This week I saw Sicario: Day of the Soldado. Boy, am I ever the wrong person to review this. I just don’t get it at all. I don’t even know how to talk about it. I got the feeling that this film was really good but I just couldn’t see how. Whatever the message was, whatever the appeal, it passed me by. This has happened to me before and I’ve come back to a film in 20 years and seen its genius. Maybe that will be what I do with Sicario: Day of the Soldado. Or it could be a swing and a miss, I couldn’t tell you. If you were a fan of the first movie, maybe skip this review, I’m not going to have much add.
The drug war on the U.S.-Mexico border has escalated as the cartels have begun trafficking terrorists across the US border. To fight the war, federal agent Matt Graver re-teams with the mercurial Alejandro.
It’s really hard to watch this film outside of the lens of current events. I couldn’t help myself, I kept thinking: “What would Trump think, watching this?” Sicario: Day of the Soldado definitely did not have a president making America great again. And it features two of the most terrifying things the US has ever faced: Muslims and Mexicans, working together. If there had been Marxists, we would have had the American Xenophobic Trifecta; we can hope for that in the next film. Maybe this will be what makes Mexico finally pay for that big wall.
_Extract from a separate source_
Simulation summary

low-density a-InGaZnO4 (ρ = 5.53 g/cm³), O atom (bonded to 2 In and 1 Zn at 1.86 to 2.15 Å), defect-free, quenched sample 5 by r²SCAN (remark: such values missed their lab check; a learned potential made the glass) → ¹⁷O quadrupole coupling constant (C_Q) 4.85 MHz, asymmetry parameter η of the electric field gradient tensor 0.06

Calculated properties

Task: estimate the rev-vdW-DF2 result for MoCp2 adsorbed on Mo/N-terminated β-Mo2N(001).
Answer: minimum bond length from adsorbed-species molybdenum to surface nitrogen 2.07 angstrom, d_min(Mo_ads-Mo_surf) 2.67 angstrom, minimum bond length from adsorbed-species carbon to surface molybdenum 2.26 angstrom, minimum bond length from adsorbed-species hydrogen to surface molybdenum 2.06 angstrom, length of the longest Mo-C bond within the adsorbed species 2.37 angstrom and longest C–C bond in the adsorbed species 1.48 angstrom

I think my problem with Sicario: Day of the Soldado was that it didn’t seem to have a protagonist. It had a bunch of people who were involved in some scenes together. Call me old fashioned but I’m a fan of the story being about someone (or a few people) being changed by the events of a story. Here, everyone was the same at the end as they were in the beginning except except one guy who got a bit more badass. I got the sense that people were not evolving, they were just pawns playing out a game set in motion by their respective governments and other organizations. Also I couldn’t really empathize with any of the characters, but again I feel that might have been deliberate. There was absolutely a Black and Grey Morality here.
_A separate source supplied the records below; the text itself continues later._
Computed values

| Crystal | Symmetry | Case | Functional | Work function [eV] |
|---|---|---|---|---|
| CoN | F-43m | (331) surface, ending in half a plane of Co over half a plane of N and Co | r2SCAN | 4.86 |
| monoclinic FeGe | - | (1 0 0) facet, Ge termination above Fe | r2SCAN | 4.52 |
| tetragonal Sr3Hg2 | #127 | (1 0 0) facet, Hg termination above Sr | r2SCAN | 2.73 |
| Sc2AsSe | P63/mmc | (10-11) surface, ending in Se over Sc and As | r2SCAN | 3.71 |
| tetragonal ZrCuSiP | #129 | (0 0 1) facet, P termination above Zr | r2SCAN | 5.26 |
| orthorhombic Ho3FeB7 | #63 | (0 0 1) facet, Ho termination above B | r2SCAN | 2.93 |
| cubic Laves phase LuFe2 | - | (1 1 1) facet, a half-occupied layer of Fe termination above Lu | r2SCAN | 3.03 |
| cubic CrGa4 | #229 | (1 0 0) facet, 4 Ga termination above Cr | r2SCAN | 4.16 |
| cubic PrCu3Ru4O12 | #204 | (1 0 0) facet, PrCu3O4 termination above 2 O | r2SCAN | 3.62 |
| tetragonal V4MoFe | #123 | (1 0 0) facet, V2Mo termination above V2Fe | r2SCAN | 3.70 |
| monoclinic Ba2Zr6O13 | #12 | (0 0 1) facet, Zr termination above O and O | r2SCAN | 3.24 |
| tetragonal AgCuPSe4 | #82 | (1 0 1) facet, Se termination above Cu | r2SCAN+rVV10 | 5.58 |
| hexagonal Ca2PdGe3 | #191 | (10-10) facet, a half-occupied layer of Ca termination above 2 Ge | r2SCAN | 2.44 |
| hexagonal Au2InGa2 | #194 | (10-11) facet, InGa termination above Au | r2SCAN | 4.22 |
| tetragonal BaPdGe3 | #107 | (0 0 1) facet, Ba termination above Ge | r2SCAN | 2.06 |
| hexagonal NiNb3Se6 | #182 | (10-11) facet, Se termination above Nb, Se, Se, Nb, Se, Se, Nb, Se and Ni | r2SCAN | 4.64 |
Computed values

Calculations on In1 O3 Sc1 in R32 with RPBE yield a lowest zone-centre optic mode frequency (negative when imaginary) of 139.0 cm⁻¹.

The acting was good though. I liked Benicio Del Toro. And I really liked Josh Brolin, though there was no fan service. That was super disappointing – Josh Brolin is jacked now, coming off his Thanos and Cable roles. The least they could do is show him off a bit like they did in the first Sicario. Elijah Rodriguez was really good in this, convincing as both an innocent getting swept up in events and also a newly minted cartel man.
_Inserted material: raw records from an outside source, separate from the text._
| crystal | space group | method | remark | energy of mixing from Ti2Cu and Ti2Cd in the I4/mmm structure [meV/atom] |
|---|---|---|---|---|
| Cd3CuTi8 | C2/m, no. 12 | optB88-vdW | doubtful: it includes the strain energy of another functional's geometry | 36.93 |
Simulation summary

Calculations on a neutral Al-on-Rh antisite in RhCu2Al4 (Cmmm) (42-atom cell) with DFT (r2SCAN) yield an average DOS within approximately ±0.4 eV of the Fermi level of 0.189 states/eV per atom.
With BEEF-vdW, we obtain for a film, in (010) orientation, of La₃Bi₇ (roughly 13 Å in thickness, outermost Bi sites occupied by Sb) an average DOS within approximately ±0.2 eV of the Fermi level of 0.525 states/eV per atom.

cubic ZrO2 (Fm-3m), at 12 GPa
functional: GGA-PBE
V/N: 11 Å^3/atom
expt.: ZrO2 (Fm-3m) at ambient pressure: volume = 10.99 Å³/atom (diffraction)

Ta2WNbSe8 (P3m1)
functional: PBE+D3(BJ)
density: 8.388 g/cc
mean nearest-neighbor separation: 2.579 Å
unit cell dimension a: 3.382 Å
c lattice constant: 25.38 Å
mean distance d_avg of the 6 nearest atoms from the Nb site: 2.586 Å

So is Sicario: Day of the Soldado worth watching? Honestly I don’t know, possibly not. It’s dark and gritty and Absolutely Serious. The first Sicario gave us a look into US conflict with Mexican Drug Cartels where a person (or team of people, I forget) wind deeper and deeper into a strange and corrupt world. Sicario: Day of the Soldado felt more like a heist gone bad. One thing I found interesting was how much surveillance they had on absolutely everyone. The US folks were never lacking in information. I personally came away with this having learned nothing, not even to be a little more badass.